What I'm saying, though, is that most tasks do not need this so don't do it. Don't give deadlines unless they are real or you really need it.
So for example, straight from my own To Do list this right now:
Change Evernote and Dropbox passwords
I need to do it, I want to do it. In fact, I want to do it quite regularly. But it doesn't have to be done today, it doesn't have to be done tomorrow. It's in my To Do list and I will see it every time I choose to review my entire list. I'll see it when OmniFocus says it's time for me to review my project called “Mac &c”.
But I won't see it today. I didn't see it today. I just had to go looking for it now, trying to find a good example of all this. (Confession: it was difficult. It seems most everything I'm doing is urgent.)
Book Four Oaks train for Wednesday morning
That obviously has a deadline, doesn't it? If I didn't see that task on my list until Thursday, I'd be sunk. So in theory I would have a deadline of Tuesday and maybe a start date of last Friday when I was asked about going to this school.
I say in theory because I don't know. I just found that task in my list now but I've already done it, I've already booked that train seat, so I just ticked the task as completed and it's gone. Vanished before I could remember to check what the dates were for you.
This is how most of my To Do list work goes now: I check the list, see I've done a lot of the things already, I tick them all off. I used to find something on the list, do it, come back to tick it, pick the next thing, go away, and so on. Rinse, repeat. Now I see what I've got to do today and I just go do it. My life runs by this To Do list yet I hardly look at it. That's one thing I adore: I don't have to be a slave to checking this stuff yet it just still gets done.
And one thing that used to make me come back to check the list every few minutes was how often I would set deadlines. Fake deadlines. Really just the same as writing it all out on a piece of paper and pretending you can get the lot done tomorrow.

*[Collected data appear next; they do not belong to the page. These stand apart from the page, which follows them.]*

0.1852, 0.6488, 0.8513], ["N", 0.6405, 0.6196, 0.9121], ["Sc", 0.8225, 0.8196, 0.6618], ["O", 0.0261, 0.3279, 0.6824], ["Sc", 0.3811, 0.4638, 0.8209], ["O", 0.0266, 0.3401, 0.8996], ["O", 0.0727, 0.9348, 0.7472], ["Si", 0.4721, 0.4088, 0.7573], ["Sc", 0.9558, 0.9959, 0.7224], ["O", 0.4989, 0.0381, 0.639], ["O", 0.0738, 0.7061, 0.8518], ["Sc", 0.0212, 0.1421, 0.6659], ["O", 0.8075, 0.1996, 0.8452], ["Sc", 0.644, 0.8556, 0.7079], ["Si", 0.2085, 0.6609, 0.7297], ["Sc", 0.2622, 0.1559, 0.864], ["O", 0.5359, 0.1754, 0.7783], ["Sc", 0.496, 0.4539, 0.8874], ["O", 0.8228, 0.6581, 0.6378], ["O", 0.3508, 0.0138, 0.8618], ["Sc", 0.803, 0.4574, 0.9392], ["Sc", 0.3455, 0.5026, 0.6543], ["N", 0.4667, 0.3721, 0.7936], ["Sc", 0.9012, 0.3196, 0.7472], ["O", 0.5779, 0.0131, 0.9607], ["O", 0.5449, 0.5811, 0.7541], ["N", 0.0943, 0.9319, 0.9674], ["N", 0.3512, 0.6804, 0.6409], ["Si", 0.6662, 0.3608, 0.7046], ["Sc", 0.9645, 0.977, 0.8835], ["N", 0.6174, 0.1174, 0.8836], ["O", 0.5254, 0.9137, 0.7931], ["Sc", 0.9813, 0.6336, 0.6708], ["O", 0.2946, 0.1069, 0.8075], ["O", 0.5641, 0.8521, 0.9097], ["Sc", 0.9846, 0.2811, 0.8142], ["O", 0.7178, 0.1134, 0.757], ["N", 0.5699, 0.3773, 0.7323], ["N", 0.0084, 0.8384, 0.6845], ["O", 0.8006, 0.0115, 0.8789], ["O", 0.3732, 0.992, 0.9222], ["Si", 0.6963, 0.0474, 0.8616], ["Sc", 0.6515, 0.467, 0.6536], ["Si", 0.0069, 0.363, 0.6496], ["O", 0.876, 0.2002, 0.6379], ["O", 0.1637, 0.1169, 0.9002], ["N", 0.4759, 0.5046, 0.9629], ["O", 0.1449, 0.3458, 0.636], ["Sc", 0.7159, 0.96, 0.9371], ["O", 0.2943, 0.7665, 0.8269], ["Sc", 0.6425, 0.7645, 0.8784], ["O", 0.672, 0.7859, 0.9617], ["Si", 0.1228, 0.9316, 0.657], ["Si", 0.029, 0.783, 0.7631], ["N", 0.7822, 0.5188, 0.6918], ["Si", 0.3301, 0.3717, 0.9477], ["Sc", 0.8436, 0.3161, 0.8842], ["O", 0.0915, 0.9927, 0.8497], ["O", 0.1277, 0.1448, 0.7003], ["O", 0.3597, 0.0694, 0.7286], ["N", 0.7806, 0.6192, 0.9608], ["Sc", 0.2147, 0.0218, 0.9291], ["O", 0.3728, 0.716, 0.7396], ["N", 0.5609, 0.891, 0.8501], ["Sc", 0.5516, 0.1322, 0.7392], ["O", 0.7382, 0.2762, 0.7184], ["O", 0.7894, 0.2643, 0.9251], ["Sc", 0.9855, 0.3108, 0.9412], ["O", 0.1473, 0.8165, 0.6374], ["Si", 0.4624, 0.814, 0.8207], ["Sc", 0.4155, 0.874, 0.8902], ["O", 0.2959, 0.3511, 0.8581], ["N", 0.1917, 0.7168, 0.6967], ["O", 0.63, 0.3062, 0.9598], ["N", 0.9826, 0.1701, 0.7477], ["N", 0.2742, 0.6665, 0.8817], ["O", 0.0363, 0.8301, 0.909], ["N", 0.5341, 0.2602, 0.681], ["Sc", 0.1803, 0.9024, 0.8273], ["O", 0.4485, 0.6672, 0.8077]]}, "definitions": "The barrier for holes is the channel's valence edge less the insulator's, and that for electrons is the insulator's conduction edge less the channel's. By our own rule, the glass's valence edge passes over one filled level for every 20 anions, which in oxides usually puts it 0.2 to 0.7 eV under the highest, and with nitrogen can put it further. Its conduction edge passes over up to as many empty levels that are spread over fewer than ten atoms.", "run_times": ["r²SCAN and HSE06 on the channel's crystal (4 atoms): 11 s on 16 vCPUs (Intel Xeon).", "melt, quench and vibrations of the glass with PET-MAD, 6 runs (112 atoms): 2,162 to 3,816 s each on 4 vCPUs (AMD EPYC).", "r²SCAN relaxation of the glass in the DFT code, 6 runs (112 atoms): 128 to 988 s each on 16 vCPUs (AMD EPYC, Intel Xeon).", "levels of the glass in the DFT code, once with HSE06 and twice with dielectric-dependent PBE0, 6 runs (112 atoms): 221 to 437 s each on 16 vCPUs (AMD EPYC).", "melt and quench of the insulator on the channel with PET-MAD, 10 runs (298 atoms): 1,197 to 2,655 s each on 16 vCPUs (AMD EPYC, Intel Xeon).", "r²SCAN relaxation of the stack in the DFT code, 10 runs (388 atoms): 313 to 947 s each on 16 vCPUs (AMD EPYC, Intel Xeon)."]}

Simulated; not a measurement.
{"formula": "Zr6FeSi2", "space_group": "P-62m", "property": "orbital make-up of the electronic states", "method": {"name": "r²SCAN, with Löwdin's projections of the states", "program": "our DFT code", "known_error": "In our tests on 61 crystals, our DFT code and VASP agreed within 0.05 eV on a centre and 1 point on a share nine times in ten, but another choice of orbitals often changes a share by 10 to 60% of itself, and typically moves a centre by 0.1 eV, or by 0.3 for an early metal's d and 0.7 for a metal's p."}, "notes": ["Our DFT code projects the states on free atoms' orbitals, made orthogonal by Löwdin's method, and our own script averages over energy, so counts and shares are approximate.", "A shell's centre is the mean energy of the middle 80% of its filled states, over all its element's atoms, and its marks are the means around their 10% and 90% points. Its count includes its share of the bonds, so a formally empty shell has one too.", "Energies are from the Fermi level, and states are counted down to −12 eV, or −17 for Zr 4d and Si 3p. A shell may have gaps between its marks, so its centre is a mean and needn't be a level. Weight in a distant band can pull a mark far out, and the centre too.", "Densities of states are of both spins, and are converged to about 5%, except beside narrow peaks and in dips. Those at the Fermi level are averaged over about 0.1 eV, so beside a steep edge they take in its tail.", "The rest of the states lies in shells that aren't named, such as most elements' outer s, or in no orbital, as between the atoms. Most metals' empty p shells aren't projected on, so their neighbours' counts and shares take in part of that weight.", "The remaining notes are on the crystal's structure and ground state.", "r²SCAN puts the magnetic metals Cr, Fe and Co too low in energy beside many of their compounds, so one that has been made can seem unstable, most of all where that element is among its competing phases.", "r²SCAN can give a metal moments that are too large, or that the real one lacks, and can choose the wrong order."], "caution": "The crystal's structure or ground state is in some doubt; see the notes after the results.", "values": {"filled_shells": {"Zr 4d": {"electrons_per_atom": 3.1, "centre_eV": -1.6, "lower_mark_eV": -4.0, "upper_mark_eV": -0.3}, "Fe 3d": {"electrons_per_atom": 6.8, "centre_eV": -2.32, "lower_mark_eV": -3.3, "upper_mark_eV": -0.9}, "Si 3p": {"electrons_per_atom": 3.1, "centre_eV": -2.53, "lower_mark_eV": -4.0, "upper_mark_eV": -0.9}}, "states_at_the_fermi_level_per_eV_per_atom": 0.94, "mean_states_per_eV_per_atom_in_ranges_from_the_fermi_level": {"−1.5 to 0 eV": 1.11, "−0.3 to 0 eV": 1.04, "0 to 0.3 eV": 0.84, "0 to 1.5 eV": 0.68}, "shares_at_the_fermi_level_percent": {"Zr 4d": 75, "Fe 3d": 10, "Si 3p": 4, "the rest": 11}, "states_at_the_fermi_level_per_eV_per_atom_of_its_element": {"Zr 4d": 1.06, "Fe 3d": 0.82, "Si 3p": 0.18}}, "structure": {"cell": {"a": 7.453, "c": 3.649}, "sites": [["Zr", "3f", 0.4127, 0, 0], ["Zr", "3g", 0.7495, 0, 0.5], ["Fe", "1a", 0, 0, 0], ["Si", "2d", "1/3", "2/3", 0.5]], "relaxed_in": "r²SCAN", "starting_structure": "a calculated one from the Alexandria database"}, "ground_state": {"method": "r²SCAN", "program": "our DFT code", "energy_above_hull_meV_per_atom": 101, "magnetic_order": "ferromagnetic", "kind_of_order_is_decided_in_this_method": false}, "notes_on_the_results": {"notes": ["Within 1.5 eV of the Fermi level the density of states, per eV and atom and averaged over about 0.1 eV, is highest (1.29) at −0.35 eV. It stays above half of that from −1.68 to +0.62 eV, which reaches beyond those 1.5 eV. Within 1.5 eV of the Fermi level it is lowest (0.44) at +1.05 eV.", "The remaining notes are on the crystal's structure and ground state.", "The magnetic order is undecided, since the lowest states are too close to rank with confidence."]}, "run_times": {"this_property": ["Our DFT code, r²SCAN single point with density of states (9 atoms, 360 k-points, 1,800-point k-mesh for the density of states, spin-polarised): 50 s on 16 vCPUs (AMD EPYC)."]}}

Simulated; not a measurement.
{"formula": "TbMnB4", "space_group": "Pbam", "property": "plasma frequency and Fermi velocity", "method": {"name": "r²SCAN", "program": "Our DFT code and BoltzTraP2 26.3.1", "known_error": "In our tests on 28 metals, its plasma frequencies missed the measured ones by 13% in the median and were mostly too high, most of all in the magnets Fe and FeSn, at 1.7 and 2.6 times the measured."}, "notes": ["BoltzTraP2 interpolated the bands from 2380 irreducible k-points. The sums over the Fermi surface are at 300 K, without spin–orbit coupling, averaged over magnetic domains. The plasma frequency is Drude's, unscreened. All electrons are taken to have one mean free path λ, which isn't calculated. Correlations that make electrons heavier are left out.", "These are the figures of the magnetic order that is given, and can change much with that order.", "The remaining notes are on the crystal's structure and ground state.", "Tb is calculated as trivalent, with its 4f electrons held in the core, so their moment and levels are left out. Its PAW file is pslibrary's, regenerated with an added f projector that was set by agreement with VASP.", "r²SCAN can give a metal moments that are too large, or that the real one lacks, and can choose the wrong order."], "values": {"plasma_frequency_eV": 1.68, "rms_fermi_velocity_1e5_m_per_s": 2.05, "resistivity_times_mean_free_path_1e-16_ohm_m2": 39.1, "lowest_plasma_frequency_eV": 1.36, "highest_plasma_frequency_eV": 1.88, "resistivity_times_mean_free_path_along_best_axis_1e-16_ohm_m2": 32.7, "resistivity_times_mean_free_path_along_worst_axis_1e-16_ohm_m2": 56.1}, "structure": {"cell": {"a": 5.952, "b": 11.537, "c": 3.418}, "sites": [["Tb", "4g", 0.1267, 0.1508, 0], ["Mn", "4g", 0.1326, 0.4139, 0], ["B", "4h", 0.0235, 0.6906, 0.5], ["B", "4h", 0.1121, 0.5465, 0.5], ["B", "4h", 0.1378, 0.9676, 0.5], ["B", "4h", 0.2163, 0.8151, 0.5]], "relaxed_in": "r²SCAN", "starting_structure": "a calculated one from the Materials Project"}, "ground_state": {"method": "r²SCAN", "program": "our DFT code", "energy_above_hull_meV_per_atom": 0, "magnetic_order_without_4f_moments": "antiferromagnetic"}, "notes_on_the_results": {"notes": ["The plasma frequency is 1.88 eV along c, 1.75 along b and 1.36 along a, with a root mean square of 1.68. On their own k-mesh, these sums have 0.25 states per eV and atom at the Fermi level.", "The resistivity times λ is 32.7 × 10⁻¹⁶ Ω m² along c, 35.4 along b and 56.1 along a, with a harmonic mean of 39.1."]}, "run_times": {"this_property": ["Our DFT code, r²SCAN single point with band energies, 17 runs (48 atoms, 216 k-points, spin-polarised): from 2.0 min (bands at 52 k-points) to 4.5 min (bands at 320 k-points) on 16 vCPUs (AMD EPYC), summing to 56 min.", "BoltzTraP2, band interpolation and Boltzmann transport, 5 runs (48 atoms, 20 bands): from 3 s (52 irreducible k-points) to 30 s (2,380 irreducible k-points) on 4 vCPUs, summing to 47 s.", "Together these used 15 vCPU-hours."]}}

Here's a third type of task from my list now:
Write 20,000 words of novel MW by end of May
There's a deadline right there. It's fake. Nobody is waiting for it – well, nicely, they are but not specifically at the end of May. But I am doing a writing buddy thing for April and May with someone who's particularly good at fiction so I want to have a substantial chunk to show her by the end. (I'm on about 13,000 words, thanks for asking.)
If I miss that end of May deadline, it doesn't matter. It's more than just letting myself down since I have told this buddy that I'm doing it. She may not be waiting for it, she may be dreading getting it, but I've told her it's happening so I feel held to account.
That's good. That's planting a stick in the ground and working towards it.
I have no problem setting deadline dates for this fakery.
I just want you to stop doing it for “Buy beans at supermarket” too.